* **Directions**:
(1) Do these statements agree with the Nile cruise text? Reply yes or no to each and quote the words that decide it: (a) The company that organized the trip to Egypt is Canadian. (b) The Radamis II has room for 200 passengers. (c) Chinese tourists filled most of the lower deck.
(2) List the six kinds of vessel that the writer of the Nile cruise text names in the sentence beginning "I’ve gone from", in the order given there.

* **Exercise passage**:
Ever since Agatha Christie put her famous detective Hercule Poirot aboard the steamship Karnak in Death On The Nile in 1937, a Nile cruise has been an integral part of almost all Egyptian journeys.
While it’s unlikely anyone will be murdered on your Nile cruise, there is still more than enough that is exotic, arcane and at times outright ridiculous, to make sure that the trip from Aswan to Luxor is a must-do part of your itinerary. Come along with us on the Radamis II and I’ll tell you why.
Our trip to Egypt was organized by Canadian travel company Adventures Abroad and after stops in Cairo, Alexandria and Aswan, the next part of the tour was a three day Nile cruise from Aswan to Luxor. Three day cruise is a bit of a misnomer because there is actually only two days of sailing with a one night stop in Edfu. The other two nights are on board at Aswan and Luxor. Pretty well all the boats that make the Aswan to Luxor run follow the same schedule and as we found out that can lead to chaos at the Kom Ombo and Edfu, but more on that later. Tourists who just book a Nile cruise package as a stand alone trip will get a tour of the major sites around Aswan and Luxor as part of the itinerary. With Adventures Abroad we visited these sites, as well as Kom Ombo and Edfu, with our amazing Egyptian guide Ahmed Hashem and veteran tour director Martin Charlton. We were a much smaller group than those who were taking the cruise ship tours.
Radamis II – Our Nile Cruise Ship
For some reason I seem to be progressively advancing to larger and larger vessels as I get older. I’ve gone from kayak (one) to canoe (two) to Turkish gulet (eight) to Dutch barge (twelve) to Croatian motor yacht (twenty-two, but only four of us on board) and now to full blown river cruiser. The Radamis II has 75 cabins and can hold up to 150 passengers. By my standards it’s enormous, but compared to today’s floating city cruise ships, it’s just a baby. The Nile cruise ships are all seemingly built from one or two sets of blueprints as they pretty well all look the same. Here’s the Radamis II tied up at Luxor and as you can see it’s not going to win any beauty contests. However, it is rated as a 5-star ship by the Egyptian government and frankly, we had no complaints; in fact Alison and I got one of two best cabins on the boat.
The Radamis II has two upper decks for passengers as do most other Nile cruise ships. The top deck was occupied entirely by the Adventures Abroad group, a group of Chinese tourists and a smattering of Brits and Aussies. The lower deck was occupied almost exclusively by Egyptians, some in couples, but also many families, including multi-generation ones. I found it to be a very interesting mix of guests.

* **Recorded data**:
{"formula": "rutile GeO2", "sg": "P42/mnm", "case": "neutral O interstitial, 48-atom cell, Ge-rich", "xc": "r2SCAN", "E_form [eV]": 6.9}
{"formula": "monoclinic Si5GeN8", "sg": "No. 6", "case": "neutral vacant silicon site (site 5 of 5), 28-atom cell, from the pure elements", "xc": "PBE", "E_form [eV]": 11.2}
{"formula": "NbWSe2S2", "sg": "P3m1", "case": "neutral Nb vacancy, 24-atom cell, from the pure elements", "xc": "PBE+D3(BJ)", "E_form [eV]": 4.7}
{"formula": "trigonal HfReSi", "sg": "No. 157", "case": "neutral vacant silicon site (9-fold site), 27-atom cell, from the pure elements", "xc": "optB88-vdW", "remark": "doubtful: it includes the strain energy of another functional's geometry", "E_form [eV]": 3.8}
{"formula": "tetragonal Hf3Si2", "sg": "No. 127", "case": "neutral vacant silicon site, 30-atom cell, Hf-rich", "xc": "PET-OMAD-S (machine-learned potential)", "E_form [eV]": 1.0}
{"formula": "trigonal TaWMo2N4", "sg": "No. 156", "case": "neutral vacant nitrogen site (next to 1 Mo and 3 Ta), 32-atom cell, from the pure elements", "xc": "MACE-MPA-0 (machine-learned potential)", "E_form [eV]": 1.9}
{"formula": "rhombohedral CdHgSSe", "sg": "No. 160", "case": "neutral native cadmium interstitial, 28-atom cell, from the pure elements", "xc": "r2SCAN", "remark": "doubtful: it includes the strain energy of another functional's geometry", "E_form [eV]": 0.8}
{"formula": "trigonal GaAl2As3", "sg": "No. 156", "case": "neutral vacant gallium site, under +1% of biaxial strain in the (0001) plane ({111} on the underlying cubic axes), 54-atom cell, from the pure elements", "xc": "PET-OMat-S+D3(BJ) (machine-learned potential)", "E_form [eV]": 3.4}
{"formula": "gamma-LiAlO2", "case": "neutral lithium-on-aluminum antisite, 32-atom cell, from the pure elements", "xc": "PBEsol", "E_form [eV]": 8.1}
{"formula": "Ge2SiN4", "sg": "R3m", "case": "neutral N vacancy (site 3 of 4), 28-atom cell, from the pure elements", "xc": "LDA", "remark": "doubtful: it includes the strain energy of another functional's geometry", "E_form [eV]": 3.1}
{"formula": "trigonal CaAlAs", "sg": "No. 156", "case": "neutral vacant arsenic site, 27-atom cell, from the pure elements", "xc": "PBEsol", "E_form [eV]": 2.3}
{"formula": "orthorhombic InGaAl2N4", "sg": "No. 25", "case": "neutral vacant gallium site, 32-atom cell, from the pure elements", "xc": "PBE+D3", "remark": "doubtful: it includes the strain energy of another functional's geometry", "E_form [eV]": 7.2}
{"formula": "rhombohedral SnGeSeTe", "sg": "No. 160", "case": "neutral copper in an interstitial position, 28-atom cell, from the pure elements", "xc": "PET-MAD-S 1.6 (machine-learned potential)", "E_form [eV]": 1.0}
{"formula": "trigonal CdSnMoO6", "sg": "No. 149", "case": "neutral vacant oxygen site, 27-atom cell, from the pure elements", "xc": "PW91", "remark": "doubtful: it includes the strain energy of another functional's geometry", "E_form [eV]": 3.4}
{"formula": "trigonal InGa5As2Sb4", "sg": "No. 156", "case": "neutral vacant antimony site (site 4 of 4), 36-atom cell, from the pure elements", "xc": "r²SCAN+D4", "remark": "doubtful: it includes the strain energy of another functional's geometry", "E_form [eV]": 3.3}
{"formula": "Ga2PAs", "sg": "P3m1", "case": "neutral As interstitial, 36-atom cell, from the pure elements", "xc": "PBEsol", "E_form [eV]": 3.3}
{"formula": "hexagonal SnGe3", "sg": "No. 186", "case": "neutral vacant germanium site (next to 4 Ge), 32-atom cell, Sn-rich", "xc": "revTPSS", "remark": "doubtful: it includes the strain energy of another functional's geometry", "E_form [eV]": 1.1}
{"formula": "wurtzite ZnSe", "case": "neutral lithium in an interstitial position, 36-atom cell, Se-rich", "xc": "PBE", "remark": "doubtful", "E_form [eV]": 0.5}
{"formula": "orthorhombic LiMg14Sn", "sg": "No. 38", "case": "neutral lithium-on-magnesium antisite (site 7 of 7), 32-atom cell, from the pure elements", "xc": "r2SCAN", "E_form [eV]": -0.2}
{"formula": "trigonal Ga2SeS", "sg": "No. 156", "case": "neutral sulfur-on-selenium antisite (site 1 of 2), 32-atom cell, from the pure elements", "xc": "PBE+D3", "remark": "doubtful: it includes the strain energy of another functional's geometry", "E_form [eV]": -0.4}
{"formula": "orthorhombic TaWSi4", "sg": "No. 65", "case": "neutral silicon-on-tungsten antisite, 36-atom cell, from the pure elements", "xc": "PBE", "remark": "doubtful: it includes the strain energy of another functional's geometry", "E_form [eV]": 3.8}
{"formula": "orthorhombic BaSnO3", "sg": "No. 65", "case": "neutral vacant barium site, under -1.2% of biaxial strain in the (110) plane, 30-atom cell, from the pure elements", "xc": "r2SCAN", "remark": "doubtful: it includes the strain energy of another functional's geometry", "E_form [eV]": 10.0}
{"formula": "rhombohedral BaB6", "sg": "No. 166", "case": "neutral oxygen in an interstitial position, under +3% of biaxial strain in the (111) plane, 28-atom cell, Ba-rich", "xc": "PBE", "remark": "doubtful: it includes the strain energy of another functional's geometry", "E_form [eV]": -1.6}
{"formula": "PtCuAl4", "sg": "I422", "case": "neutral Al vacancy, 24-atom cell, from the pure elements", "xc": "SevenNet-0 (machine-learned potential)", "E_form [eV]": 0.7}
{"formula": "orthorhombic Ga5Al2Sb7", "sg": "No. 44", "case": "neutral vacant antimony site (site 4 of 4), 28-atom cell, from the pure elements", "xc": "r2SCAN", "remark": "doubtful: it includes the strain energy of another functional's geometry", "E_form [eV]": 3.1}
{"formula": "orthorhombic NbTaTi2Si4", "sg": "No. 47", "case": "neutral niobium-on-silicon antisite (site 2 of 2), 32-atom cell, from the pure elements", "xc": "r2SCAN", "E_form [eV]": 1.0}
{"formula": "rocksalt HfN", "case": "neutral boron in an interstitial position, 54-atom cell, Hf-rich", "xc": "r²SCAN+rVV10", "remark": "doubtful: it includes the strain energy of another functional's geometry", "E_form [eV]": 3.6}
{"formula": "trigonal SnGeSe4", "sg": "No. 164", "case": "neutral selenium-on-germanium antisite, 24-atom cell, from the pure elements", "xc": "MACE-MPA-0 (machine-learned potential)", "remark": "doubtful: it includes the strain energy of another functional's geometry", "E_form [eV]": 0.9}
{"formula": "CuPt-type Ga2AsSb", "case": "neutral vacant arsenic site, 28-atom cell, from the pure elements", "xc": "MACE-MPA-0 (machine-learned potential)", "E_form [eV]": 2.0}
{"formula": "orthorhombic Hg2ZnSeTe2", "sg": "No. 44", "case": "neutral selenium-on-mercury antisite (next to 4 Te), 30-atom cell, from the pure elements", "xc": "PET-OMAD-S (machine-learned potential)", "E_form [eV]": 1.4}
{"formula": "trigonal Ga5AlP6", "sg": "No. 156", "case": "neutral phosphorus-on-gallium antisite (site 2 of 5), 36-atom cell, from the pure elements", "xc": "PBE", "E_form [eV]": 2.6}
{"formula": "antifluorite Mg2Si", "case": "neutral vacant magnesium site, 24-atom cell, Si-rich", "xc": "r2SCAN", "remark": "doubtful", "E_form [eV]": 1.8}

---

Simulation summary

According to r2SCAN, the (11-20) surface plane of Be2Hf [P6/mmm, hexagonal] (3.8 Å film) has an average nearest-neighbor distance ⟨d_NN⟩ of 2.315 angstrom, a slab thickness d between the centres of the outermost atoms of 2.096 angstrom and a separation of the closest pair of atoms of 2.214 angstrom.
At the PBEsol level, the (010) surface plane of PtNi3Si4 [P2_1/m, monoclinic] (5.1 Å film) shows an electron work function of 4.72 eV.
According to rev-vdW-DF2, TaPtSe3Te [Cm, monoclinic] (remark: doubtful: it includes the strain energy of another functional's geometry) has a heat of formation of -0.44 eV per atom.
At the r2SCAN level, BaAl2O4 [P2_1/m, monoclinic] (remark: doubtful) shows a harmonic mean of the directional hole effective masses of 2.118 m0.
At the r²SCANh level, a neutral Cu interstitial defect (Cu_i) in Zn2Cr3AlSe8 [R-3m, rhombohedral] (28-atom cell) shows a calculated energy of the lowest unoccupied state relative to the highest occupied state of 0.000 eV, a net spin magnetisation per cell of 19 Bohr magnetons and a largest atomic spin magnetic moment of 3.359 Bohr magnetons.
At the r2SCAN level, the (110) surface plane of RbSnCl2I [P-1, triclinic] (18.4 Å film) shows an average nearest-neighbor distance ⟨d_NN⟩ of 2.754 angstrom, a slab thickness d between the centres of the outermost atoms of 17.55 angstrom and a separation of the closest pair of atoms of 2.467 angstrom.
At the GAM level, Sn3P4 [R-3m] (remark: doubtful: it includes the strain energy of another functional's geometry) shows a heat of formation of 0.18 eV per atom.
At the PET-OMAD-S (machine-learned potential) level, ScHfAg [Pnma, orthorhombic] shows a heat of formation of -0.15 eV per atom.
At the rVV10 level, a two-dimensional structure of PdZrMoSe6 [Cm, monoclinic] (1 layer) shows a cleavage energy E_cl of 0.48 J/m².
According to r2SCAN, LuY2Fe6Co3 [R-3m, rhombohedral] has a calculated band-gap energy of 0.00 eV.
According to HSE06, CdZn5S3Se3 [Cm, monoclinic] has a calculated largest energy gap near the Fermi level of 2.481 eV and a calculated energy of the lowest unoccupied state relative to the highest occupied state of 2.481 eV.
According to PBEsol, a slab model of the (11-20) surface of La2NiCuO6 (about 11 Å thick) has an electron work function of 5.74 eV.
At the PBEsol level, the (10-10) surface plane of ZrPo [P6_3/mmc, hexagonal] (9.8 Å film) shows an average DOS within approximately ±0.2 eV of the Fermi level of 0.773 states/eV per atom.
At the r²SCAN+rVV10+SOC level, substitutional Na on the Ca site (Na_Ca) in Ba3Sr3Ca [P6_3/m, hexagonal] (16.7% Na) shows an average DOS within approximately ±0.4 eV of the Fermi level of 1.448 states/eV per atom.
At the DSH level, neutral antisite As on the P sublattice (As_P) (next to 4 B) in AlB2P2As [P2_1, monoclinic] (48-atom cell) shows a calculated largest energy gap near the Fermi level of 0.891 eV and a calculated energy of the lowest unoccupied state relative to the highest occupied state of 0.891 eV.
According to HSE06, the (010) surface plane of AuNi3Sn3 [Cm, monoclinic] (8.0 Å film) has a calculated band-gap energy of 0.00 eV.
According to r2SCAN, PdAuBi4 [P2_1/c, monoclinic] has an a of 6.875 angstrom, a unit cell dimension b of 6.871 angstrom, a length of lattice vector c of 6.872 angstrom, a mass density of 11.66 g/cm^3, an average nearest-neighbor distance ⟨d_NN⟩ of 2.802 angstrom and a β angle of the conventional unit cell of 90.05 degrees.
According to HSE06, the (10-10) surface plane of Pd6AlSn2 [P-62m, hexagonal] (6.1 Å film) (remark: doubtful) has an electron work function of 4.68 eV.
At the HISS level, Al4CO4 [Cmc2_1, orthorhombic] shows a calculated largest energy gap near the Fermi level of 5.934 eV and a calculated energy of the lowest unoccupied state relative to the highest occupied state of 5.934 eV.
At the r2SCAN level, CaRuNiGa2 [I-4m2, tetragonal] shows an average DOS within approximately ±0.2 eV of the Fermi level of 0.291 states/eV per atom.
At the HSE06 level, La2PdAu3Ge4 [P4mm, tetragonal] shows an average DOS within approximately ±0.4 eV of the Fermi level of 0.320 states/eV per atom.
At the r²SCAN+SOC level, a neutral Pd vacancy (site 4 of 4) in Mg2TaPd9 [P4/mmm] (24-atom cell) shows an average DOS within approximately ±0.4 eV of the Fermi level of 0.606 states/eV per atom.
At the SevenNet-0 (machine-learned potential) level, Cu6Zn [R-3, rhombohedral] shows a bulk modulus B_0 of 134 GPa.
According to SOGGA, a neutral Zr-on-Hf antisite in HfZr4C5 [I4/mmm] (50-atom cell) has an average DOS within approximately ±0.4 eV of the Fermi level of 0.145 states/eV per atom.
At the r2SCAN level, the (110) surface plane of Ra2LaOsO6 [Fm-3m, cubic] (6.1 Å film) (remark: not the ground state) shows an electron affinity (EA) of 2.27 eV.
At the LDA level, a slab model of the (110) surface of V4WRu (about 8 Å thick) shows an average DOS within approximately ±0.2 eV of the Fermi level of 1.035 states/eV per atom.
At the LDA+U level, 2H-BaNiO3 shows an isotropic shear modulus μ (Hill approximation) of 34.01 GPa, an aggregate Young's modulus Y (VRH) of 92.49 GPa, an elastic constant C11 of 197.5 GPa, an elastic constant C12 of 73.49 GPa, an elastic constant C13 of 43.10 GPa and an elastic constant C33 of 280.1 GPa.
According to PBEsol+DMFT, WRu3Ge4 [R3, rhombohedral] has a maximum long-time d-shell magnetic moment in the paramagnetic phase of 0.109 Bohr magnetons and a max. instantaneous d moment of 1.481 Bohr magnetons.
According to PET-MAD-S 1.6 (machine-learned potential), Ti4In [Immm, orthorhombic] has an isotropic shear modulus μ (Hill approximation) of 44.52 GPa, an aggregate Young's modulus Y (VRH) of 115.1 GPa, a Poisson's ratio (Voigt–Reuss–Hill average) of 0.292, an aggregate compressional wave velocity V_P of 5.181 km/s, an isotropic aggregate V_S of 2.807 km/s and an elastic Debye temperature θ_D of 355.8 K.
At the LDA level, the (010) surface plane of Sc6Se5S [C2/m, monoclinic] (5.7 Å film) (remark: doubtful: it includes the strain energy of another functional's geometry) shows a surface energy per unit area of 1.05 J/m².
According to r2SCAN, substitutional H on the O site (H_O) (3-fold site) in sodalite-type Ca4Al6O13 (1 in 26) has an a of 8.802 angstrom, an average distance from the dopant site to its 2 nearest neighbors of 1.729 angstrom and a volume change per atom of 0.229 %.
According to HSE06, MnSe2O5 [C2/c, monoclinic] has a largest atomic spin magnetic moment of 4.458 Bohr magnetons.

---

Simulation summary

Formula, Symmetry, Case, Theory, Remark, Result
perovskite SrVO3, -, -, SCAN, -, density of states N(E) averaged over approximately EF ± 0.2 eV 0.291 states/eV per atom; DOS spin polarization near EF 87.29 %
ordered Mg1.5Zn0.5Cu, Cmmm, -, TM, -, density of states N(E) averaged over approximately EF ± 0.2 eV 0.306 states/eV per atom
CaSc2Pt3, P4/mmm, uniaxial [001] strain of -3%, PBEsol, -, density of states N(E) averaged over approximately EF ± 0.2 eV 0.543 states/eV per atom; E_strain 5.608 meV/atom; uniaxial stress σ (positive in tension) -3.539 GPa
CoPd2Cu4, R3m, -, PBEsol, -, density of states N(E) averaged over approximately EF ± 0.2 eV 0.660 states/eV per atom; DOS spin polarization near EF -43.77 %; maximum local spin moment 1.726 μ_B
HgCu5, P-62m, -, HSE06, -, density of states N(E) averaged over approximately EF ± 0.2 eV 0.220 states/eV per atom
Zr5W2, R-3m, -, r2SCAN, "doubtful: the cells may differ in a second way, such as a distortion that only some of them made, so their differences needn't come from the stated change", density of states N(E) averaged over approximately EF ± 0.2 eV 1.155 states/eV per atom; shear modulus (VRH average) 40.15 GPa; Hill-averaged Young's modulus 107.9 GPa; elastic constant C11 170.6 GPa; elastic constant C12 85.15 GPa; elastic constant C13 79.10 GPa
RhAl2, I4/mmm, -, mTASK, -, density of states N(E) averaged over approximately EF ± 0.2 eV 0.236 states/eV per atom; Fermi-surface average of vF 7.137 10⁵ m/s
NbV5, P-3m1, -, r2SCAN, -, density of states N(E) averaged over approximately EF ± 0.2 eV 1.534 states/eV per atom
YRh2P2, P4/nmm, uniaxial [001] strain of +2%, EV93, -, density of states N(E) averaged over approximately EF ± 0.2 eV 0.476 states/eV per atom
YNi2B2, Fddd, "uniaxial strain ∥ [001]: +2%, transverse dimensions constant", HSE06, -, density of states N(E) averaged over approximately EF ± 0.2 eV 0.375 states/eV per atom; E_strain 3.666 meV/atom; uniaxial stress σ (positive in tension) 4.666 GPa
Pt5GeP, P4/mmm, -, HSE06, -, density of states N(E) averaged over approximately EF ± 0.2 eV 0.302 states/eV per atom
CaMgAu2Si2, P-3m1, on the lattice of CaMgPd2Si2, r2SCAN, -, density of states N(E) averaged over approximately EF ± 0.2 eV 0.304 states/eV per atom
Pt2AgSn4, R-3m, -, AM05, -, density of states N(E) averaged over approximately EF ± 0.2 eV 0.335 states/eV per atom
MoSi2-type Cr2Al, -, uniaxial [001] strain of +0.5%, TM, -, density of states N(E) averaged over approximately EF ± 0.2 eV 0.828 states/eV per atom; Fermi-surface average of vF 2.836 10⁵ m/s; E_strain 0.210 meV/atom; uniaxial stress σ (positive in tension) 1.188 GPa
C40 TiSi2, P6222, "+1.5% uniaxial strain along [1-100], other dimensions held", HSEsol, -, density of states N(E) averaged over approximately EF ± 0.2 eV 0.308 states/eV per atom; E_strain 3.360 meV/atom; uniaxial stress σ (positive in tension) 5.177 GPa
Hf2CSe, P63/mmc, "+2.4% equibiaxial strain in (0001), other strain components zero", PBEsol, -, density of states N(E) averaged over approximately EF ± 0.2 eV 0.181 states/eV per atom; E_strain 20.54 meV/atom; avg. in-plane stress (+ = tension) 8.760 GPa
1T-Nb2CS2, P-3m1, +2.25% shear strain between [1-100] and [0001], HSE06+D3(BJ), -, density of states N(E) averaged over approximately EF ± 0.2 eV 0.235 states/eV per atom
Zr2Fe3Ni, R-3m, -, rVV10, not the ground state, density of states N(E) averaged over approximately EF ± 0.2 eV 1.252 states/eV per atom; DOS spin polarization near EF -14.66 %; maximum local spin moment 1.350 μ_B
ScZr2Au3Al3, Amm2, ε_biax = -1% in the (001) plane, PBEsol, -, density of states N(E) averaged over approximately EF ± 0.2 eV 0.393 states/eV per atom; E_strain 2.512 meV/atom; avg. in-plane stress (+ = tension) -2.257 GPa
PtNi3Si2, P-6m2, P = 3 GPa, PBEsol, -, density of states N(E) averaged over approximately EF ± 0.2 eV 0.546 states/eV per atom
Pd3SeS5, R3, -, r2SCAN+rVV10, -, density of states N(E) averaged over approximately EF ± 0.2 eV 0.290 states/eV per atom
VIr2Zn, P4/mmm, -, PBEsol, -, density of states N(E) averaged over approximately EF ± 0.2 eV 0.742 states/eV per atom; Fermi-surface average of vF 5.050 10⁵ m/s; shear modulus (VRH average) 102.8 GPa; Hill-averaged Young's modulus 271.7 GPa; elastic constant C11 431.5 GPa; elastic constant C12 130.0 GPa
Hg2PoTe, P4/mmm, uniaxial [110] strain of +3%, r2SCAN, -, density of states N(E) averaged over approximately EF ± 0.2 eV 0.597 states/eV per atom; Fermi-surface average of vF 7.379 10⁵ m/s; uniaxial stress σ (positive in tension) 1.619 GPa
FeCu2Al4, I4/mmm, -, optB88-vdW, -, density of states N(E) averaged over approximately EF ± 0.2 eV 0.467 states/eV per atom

* **Answers to this exercise**:
(1)
(a) Yes: "Our trip to Egypt was organized by Canadian travel company Adventures Abroad"
(b) No: "can hold up to 150 passengers"
(c) No: "The lower deck was occupied almost exclusively by Egyptians"

(2)
- kayak
- canoe
- Turkish gulet
- Dutch barge
- Croatian motor yacht
- full blown river cruiser